The creditor is the garnishor and the party whom the creditor believes is to be holding assets or property of or is indebted to, the judgment debtor. This party is known as the garnishee. Use of a non-wage garnishment is limited in scope and not every liability owed to a judgment debtor is within the reach of the affidavit for garnishment. Only two classes of assets may be garnished under a non-wage garnishment: (1) a debt for which the judgment debtor could have properly maintained a proceeding against the garnishee for; and (2) property belonging to the debtor in the possession, control or custody of the garnishee.

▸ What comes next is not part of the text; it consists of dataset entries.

elemental Mo, and a hybrid is poorly suited to a metal with partly filled d bands.", "r²SCAN": 2.28, "HSE06": 2.33, "rev-vdW-DF2": 2.31}, {"member": "Ru", "note": "HSE06's value rests on elemental Ru, and a hybrid is poorly suited to a metal with partly filled d bands.", "r²SCAN": 1.55, "HSE06": 1.33, "rev-vdW-DF2": 1.8}, {"member": "Pd", "note": "HSE06's value rests on elemental Pd, and a hybrid is poorly suited to a metal with partly filled d bands.", "r²SCAN": 0.76, "HSE06": 0.44, "rev-vdW-DF2": 0.79}, {"member": "Ag", "r²SCAN": 2.42, "HSE06": 2.4, "rev-vdW-DF2": 2.4}, {"member": "Ta", "note": "HSE06's value rests on elemental Ta, and a hybrid is poorly suited to a metal with partly filled d bands.", "r²SCAN": 2.96, "HSE06": 3.07, "rev-vdW-DF2": 2.94}, {"member": "W", "note": "HSE06's value rests on elemental W, and a hybrid is poorly suited to a metal with partly filled d bands.", "r²SCAN": 3.31, "HSE06": 3.49, "rev-vdW-DF2": 3.29}, {"member": "Pt", "note": "HSE06's value rests on elemental Pt, and a hybrid is poorly suited to a metal with partly filled d bands.", "r²SCAN": 1.14, "HSE06": 0.94, "rev-vdW-DF2": 1.28}, {"member": "Au", "r²SCAN": 2.65, "HSE06": 2.69, "rev-vdW-DF2": 2.7}], "agreement": {"margin": 0.1, "all methods": {"on_each_member's_sign": {"agree": 31, "disagree": 0, "too_close_to_tell": 1}, "on_each_pair's_order": {"agree": 437, "disagree": 27, "too_close_to_tell": 32}}, "HSE06 against r²SCAN": {"on_each_member's_sign": {"agree": 31, "disagree": 0, "too_close_to_tell": 1}, "on_each_pair's_order": {"agree": 454, "disagree": 11, "too_close_to_tell": 31}, "mean_difference": -0.0109, "mean_absolute_difference_as_percent_of_the_mean_size": 6.4, "mean_absolute_difference_in_changes_between_members_as_percent_of_their_mean_size": 11.0}, "rev-vdW-DF2 against r²SCAN": {"on_each_member's_sign": {"agree": 31, "disagree": 0, "too_close_to_tell": 1}, "on_each_pair's_order": {"agree": 454, "disagree": 6, "too_close_to_tell": 36}, "mean_difference": -0.00906, "mean_absolute_difference_as_percent_of_the_mean_size": 7.2, "mean_absolute_difference_in_changes_between_members_as_percent_of_their_mean_size": 13.5}}}, {"quantity": "its charge with the Fermi level in mid-gap", "methods_and_checks": ["Each member is one guest atom in a supercell at one k-point, corrected for the cell's size, and usually by a larger cell in r²SCAN, which in narrow gaps has four. With VASP its structures were searched for in PBEsol and relaxed in r²SCAN, with rVV10 where that is named. The hybrids HSE06 and DD-RSH-CAM, in our DFT code, start from those and from each other's, and r²SCAN's levels are set against HSE06's band edges, so the three aren't independent. Spin–orbit coupling is left out. Where an element has several sites, members may be on different ones. A value that isn't settled is left out, and the members' own records have further doubts. On 104 measured levels r²SCAN was 14% of the gap off on average, which passed our mark. It missed on 3d metals on a site and in Ge. On 105 measured levels HSE06 was 13% of the gap off on average, which passed our mark. It missed on 3d metals on a site, on interstitials and in Ge. On 98 measured levels DD-RSH-CAM was 16% of the gap off on average, which passed our mark. It missed on 3d metals on a site, on interstitials, in Ge, on single acceptors, on interstitial hydrogen and on 3d metals. The tests of the method as it's run here weren't blind: the calculation, and our rules for which values count, were refined after results on those cases had been seen, though nothing was fitted to them. In earlier blind tests against measurement, all three passed our mark on hydrogen and missed it on single donors, and r²SCAN passed it on 3d metals and missed it on single acceptors. In the tallies, a charge of 0 or two equal charges count as too close to tell."], "members": [{"member": "H", "r²SCAN": 1.0, "HSE06": 1.0, "DD-RSH-CAM": 1.0}, {"member": "Li", "r²SCAN": 1.0, "HSE06": 1.0, "DD-RSH-CAM": 1.0}, {"member": "B", "r²SCAN": 1.0, "HSE06": 1.0, "DD-RSH-CAM": 1.0}, {"member": "C", "r²SCAN": 0.0, "HSE06": 0.0, "DD-RSH-CAM": 0.0}, {"member": "N", "r²SCAN": 0.0, "HSE06": 0.0, "DD-RSH-CAM": 0.0}, {"member": "O", "r²SCAN": 0.0, "HSE06": 0.0, "DD-RSH-CAM": 0.0}, {"member": "F", "r²SCAN": 1.0, "HSE06": 1.0, "DD-RSH-CAM": 1.0}, {"member": "Na", "r²SCAN": 1.0, "HSE06": 1.0, "DD-RSH-CAM": 1.0}, {"member": "Mg", "r²SCAN": 2.0, "HSE06": 2.0, "DD-RSH-CAM": 2.0}, {"member": "Al", "r²SCAN": 1.0, "HSE06": 1.0, "DD-RSH-CAM": 1.0}, {"member": "P", "r²SCAN": 1.0, "HSE06": 1.0, "DD-RSH-CAM": 1.0}, {"member": "Cl", "r²SCAN": 1.0, "HSE06": 1.0, "DD-RSH-CAM": 1.0}, {"member": "Ar", "r²SCAN": 0.0, "HSE06": 0.0, "DD-RSH-CAM": 0.0}, {"member": "K", "r²SCAN": 1.0, "HSE06": 1.0, "DD-RSH-CAM": 1.0}, {"member": "Ti", "r²SCAN": 1.0, "HSE06": 1.0, "DD-RSH-CAM": 1.0}, {"member": "V", "r²SCAN": 1.0, "HSE06": 1.0, "DD-RSH-CAM": 2.0}, {"member": "Cr", "r²SCAN": 1.0, "HSE06": 1.0, "DD-RSH-CAM": 1.0}, {"member": "Mn", "r²SCAN": 1.0, "HSE06": 1.0, "DD-RSH-CAM": 2.0}, {"member": "Fe", "r²SCAN": 0.0, "HSE06": 1.0, "DD-RSH-CAM": 1.0}, {"member": "Co", "r²SCAN": 1.0, "HSE06": 1.0, "DD-RSH-CAM": 1.0}, {"member": "Ni", "r²SCAN": 0.0, "HSE06": 0.0, "DD-RSH-CAM": 1.0}, {"member": "Cu", "r²SCAN": 1.0, "HSE06": 1.0, "DD-RSH-CAM": 1.0}, {"member": "Zn", "r²SCAN": 1.0, "HSE06": 1.0, "DD-RSH-CAM": 1.0}, {"member": "As", "r²SCAN": 0.0, "HSE06": 0.0, "DD-RSH-CAM": 0.0}, {"member": "Mo", "r²SCAN": 0.0, "HSE06": 0.0, "DD-RSH-CAM": 0.0}, {"member": "Ru", "r²SCAN": 0.0, "HSE06": 0.0, "DD-RSH-CAM": 0.0}, {"member": "Pd", "r²SCAN": 0.0, "HSE06": 0.0, "DD-RSH-CAM": 0.0}, {"member": "Ag", "r²SCAN": 1.0, "HSE06": 1.0, "DD-RSH-CAM": 1.0}, {"member": "Ta", "r²SCAN": 0.0, "HSE06": 0.0, "DD-RSH-CAM": 0.0}, {"member": "W", "r²SCAN": 0.0, "HSE06": 0.0, "DD-RSH-CAM": 0.0}, {"member": "Pt", "r²SCAN": 0.0, "HSE06": 0.0, "DD-RSH-CAM": 0.0}, {"member": "Au", "r²SCAN": 1.0, "HSE06": 1.0, "DD-RSH-CAM": 1.0}], "agreement": {"all methods": {"on_each_member's_sign": {"agree": 19, "disagree": 0, "too_close_to_tell": 13}, "on_each_pair's_order": {"agree": 229, "disagree": 0, "too_close_to_tell": 267}}, "HSE06 against r²SCAN": {"on_each_member's_sign": {"agree": 19, "disagree": 0, "too_close_to_tell": 13}, "on_each_pair's_order": {"agree": 247, "disagree": 0, "too_close_to_tell": 249}, "mean_difference": 0.0312, "mean_absolute_difference_as_percent_of_the_mean_size": 5.0, "mean_absolute_difference_in_changes_between_members_as_percent_of_their_mean_size": 11.2}, "DD-RSH-CAM against r²SCAN": {"on_each_member's_sign": {"agree": 19, "disagree": 0, "too_close_to_tell": 13}, "on_each_pair's_order": {"agree": 231, "disagree": 0, "too_close_to_tell": 265}, "mean_difference": 0.125, "mean_absolute_difference_as_percent_of_the_mean_size": 20.0, "mean_absolute_difference_in_changes_between_members_as_percent_of_their_mean_size": 40.3}}}, {"quantity": "the distance from the guest to its nearest atom at that charge, in Å", "methods_and_checks": ["It is VASP's, in the first supercell, after a search in PBEsol, and wasn't checked against measurement. Each functional relaxes from the last one's structure, and stops once it's predicted to gain under 8 meV more, so distances may be a few hundredths of an Å off its own minimum, or still the last one's."], "members": [{"member": "H", "r²SCAN": 1.56}, {"member": "Li", "r²SCAN": 2.42}, {"member": "B", "r²SCAN": 2.05}, {"member": "C", "r²SCAN": 1.75}, {"member": "N", "r²SCAN": 1.72}, {"member": "O", "r²SCAN": 1.64}, {"member": "F", "r²SCAN": 1.76}, {"member": "Na", "r²SCAN": 2.49}, {"member": "Mg", "r²SCAN": 2.48}, {"member": "Al", "r²SCAN": 2.47}, {"member": "P", "r²SCAN": 2.34}, {"member": "Cl", "r²SCAN": 2.11}, {"member": "Ar", "r²SCAN": 2.52}, {"member": "K", "r²SCAN": 2.55}, {"member": "Ti", "r²SCAN": 2.45}, {"member": "V", "r²SCAN": 2.46}, {"member": "Cr", "r²SCAN": 2.45}, {"member": "Mn", "r²SCAN": 2.4}, {"member": "Fe", "r²SCAN": 2.37}, {"member": "Co", "r²SCAN": 2.38}, {"member": "Ni", "r²SCAN": 2.29}, {"member": "Cu", "r²SCAN": 2.42}, {"member": "Zn", "r²SCAN": 2.45}, {"member": "As", "r²SCAN": 2.28}, {"member": "Mo", "r²SCAN": 2.39}, {"member": "Ru", "r²SCAN": 2.42}, {"member": "Pd", "r²SCAN": 2.45}, {"member": "Ag", "r²SCAN": 2.48}, {"member": "Ta", "r²SCAN": 2.41}, {"member": "W", "r²SCAN": 2.4}, {"member": "Pt", "r²SCAN": 2.39}, {"member": "Au", "r²SCAN": 2.41}]}]}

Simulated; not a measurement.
{"formula": "CsAuI3", "space_group": "I4/mmm", "property": "the gap and the moments in a hybrid functional", "method": {"name": "a hybrid functional, starting from the crystal as relaxed in r²SCAN+rVV10", "program": "dft", "settings": {"hybrid": "B3LYP"}, "run_in": "B3LYP", "as_run": ["The DFT code calculated the crystal as relaxed in r²SCAN+rVV10, with no atom moved, in B3LYP, which has 20% exact exchange at every range, with parameters fitted to molecules."], "in_general": "Bands and any moments are made self-consistent in the hybrid from the ground state's magnetic order, with atoms held and without spin–orbit coupling. The less a crystal screens, the more exact exchange it needs. In our tests against 125 nonmagnetic solids' measured gaps, HSE06 was mostly nearer where PBE0 gave under 5 eV, which averaged 0.5 too wide. PBE0 was nearer above. Beyond 6.5 eV both fell short. The DFT code gives the levels and the moments, and our own scripts find the band edges among them.", "caveats": ["Spin–orbit coupling, which is left out, may narrow this gap. In our tests on 207 iodides, pooled over methods from PBE and r²SCAN to hybrids and G₀W₀, it took 0.2 eV off the gap in the median, and up to 0.5."]}, "notes": ["The DFT code calculated the crystal as relaxed in r²SCAN+rVV10, with no atom moved, in B3LYP, which has 20% exact exchange at every range, with parameters fitted to molecules."], "values": {"band_gap_by_B3LYP_in_eV": 1.1}, "structure": {"cell": {"a": 8.216, "c": 11.992}, "sites": [["Cs", "4d", 0, 0.5, 0.25], ["Au", "2a", 0, 0, 0], ["Au", "2b", 0, 0, 0.5], ["I", "4e", 0, 0, 0.2183], ["I", "8h", 0.2689, 0.2689, 0]], "relaxed_in": "r²SCAN+rVV10", "starting_structure": "a measured one from the Crystallography Open Database"}, "notes_on_the_results": {"notes": ["Band gap (B3LYP): 1.10 eV, indirect, from a point near k = (0.41, 0, 0.03) to a point near k = (0.49, 0, 0.01). At their nearest, the two edges' k-points lie 0.06 Å⁻¹ apart. The least direct gap is 1.13 eV, at a point near k = (0.45, 0, 0). Spin–orbit coupling, which is left out, may narrow this gap. In our tests on 207 iodides, pooled over methods from PBE and r²SCAN to hybrids and G₀W₀, it took 0.2 eV off the gap in the median, and up to 0.5. r²SCAN+rVV10's own gap is 0.54 eV, and its least direct gap is 0.56 eV. Here k is in the reciprocal axes of the conventional cell."]}, "run_times": {"this_calculation": ["B3LYP single point (10 atoms, 75 k-points): 64 s on 16 vCPUs (Intel Xeon).", "B3LYP single point with band energies (10 atoms, 75 k-points, bands at 6 k-points): 57 s on 16 vCPUs (AMD EPYC).", "Together these used 32 vCPU-minutes."]}}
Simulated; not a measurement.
{"formula": "Ti10CoSb5", "space_group": "I422", "property": "magnetic moments under pressure", "method": {"name": "r²SCAN, from cells of slightly less and more volume with the shape and atoms relaxed, at 0 K", "program": "dft", "known_error": "In our tests of r²SCAN on three strongly magnetic metals, the net moment's fall with pressure was within 12% of the measured one in two of them, but three times too small in YFe₂, and in 29 crystals whose d ln m/d ln V was 1 or more, another meta-GGA found no magnetic order in half, and typically differed by a factor of two in the rest."}, "notes": ["The values leave out spin–orbit coupling.", "The remaining notes are on the crystal's structure and ground state.", "r²SCAN puts the magnetic metals Cr, Fe and Co too low in energy beside many of their compounds, so one that has been made can seem unstable, most of all where that element is among its competing phases.", "r²SCAN can give a metal moments that are too large, or that the real one lacks, and can choose the wrong order."], "caution": "The crystal's structure or ground state is in some doubt; see the notes after the results.", "structure": {"cell": {"a": 10.45, "c": 5.228}, "sites": [["Ti", "4c", 0, 0.5, 0], ["Ti", "16k", 0.0748, 0.2177, 0.2384], ["Co", "2a", 0, 0, 0], ["Sb", "2b", 0, 0, 0.5], ["Sb", "8j", 0.1636, 0.6636, 0.25]], "relaxed_in": "r²SCAN", "starting_structure": "a calculated one, made by putting other elements into a structure from the Materials Project or the Crystallography Open Database and relaxing it with the learned potential PET-OMat"}, "values": {"log_moment_slope_with_log_volume": 4.48, "hydrostatic_bulk_modulus_GPa": 124}, "ground_state": {"method": "r²SCAN", "program": "dft", "energy_above_hull_meV_per_atom": 5, "magnetic_order": "antiferromagnetic", "kind_of_order_is_decided_in_this_method": false}, "notes_on_the_results": {"notes": ["With 2% less and more volume (steps of 0.02 in ln V), and the shape and atoms relaxed, in the same magnetic order, the pressure changes by +2.60 and −2.36 GPa, which is a bulk modulus of 124 GPa. Each 1% of volume changes a by 0.29% and c by 0.41%.", "The integral of the spin density's size, which is 0.23 μB per atom, changes by −7.68% when squeezed and by +10.26% when stretched, so d ln m/d ln V is 4.48.", "The remaining notes are on the crystal's structure and ground state.", "The magnetic order is undecided, since the lowest states are too close to rank with confidence.", "A non-collinear magnetic order, of which none was calculated, is likely to be lower.", "In its magnetic order, a distortion shifts atoms by up to 0.01 Å, which is averaged out in the structure that is given."]}, "run_times": {"this_property": ["r²SCAN relaxation in a fixed cell, 7 runs (32 atoms, 175 k-points, spin-polarised): from 7.4 min (4 steps) to 19 min (5 steps) on 16 vCPUs (Intel Xeon), summing to 80 min."]}}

In addition, the debt must be legal in nature and not equitable. For example, equitable estates or beneficial interests are not subject to non-wage garnishments, only tangible, legal debts. The indebtedness must also be present due at the time the non-wage garnishment is filed. Further, the judgment creditor must have some likelihood to believe the garnishee is holding assets of the judgment debtor and is not allowed to go on a fishing expedition to attempt to discover the judgment creditors' assets. Unlike some post-judgment collection tools, if the non-wage garnishment does not satisfy the entire judgment, this proceeding cannot be converted into a citation to discover assets. Lastly, the non-wage garnishment creates a lien, but that lien is limited. The garnishment lien extends only to those funds in the hands of the garnishee at the time of service of the garnishment summons and remains a lien thereon pending the garnishment proceeding. Emphasis added. See 735 ILCS 5/12-707(a).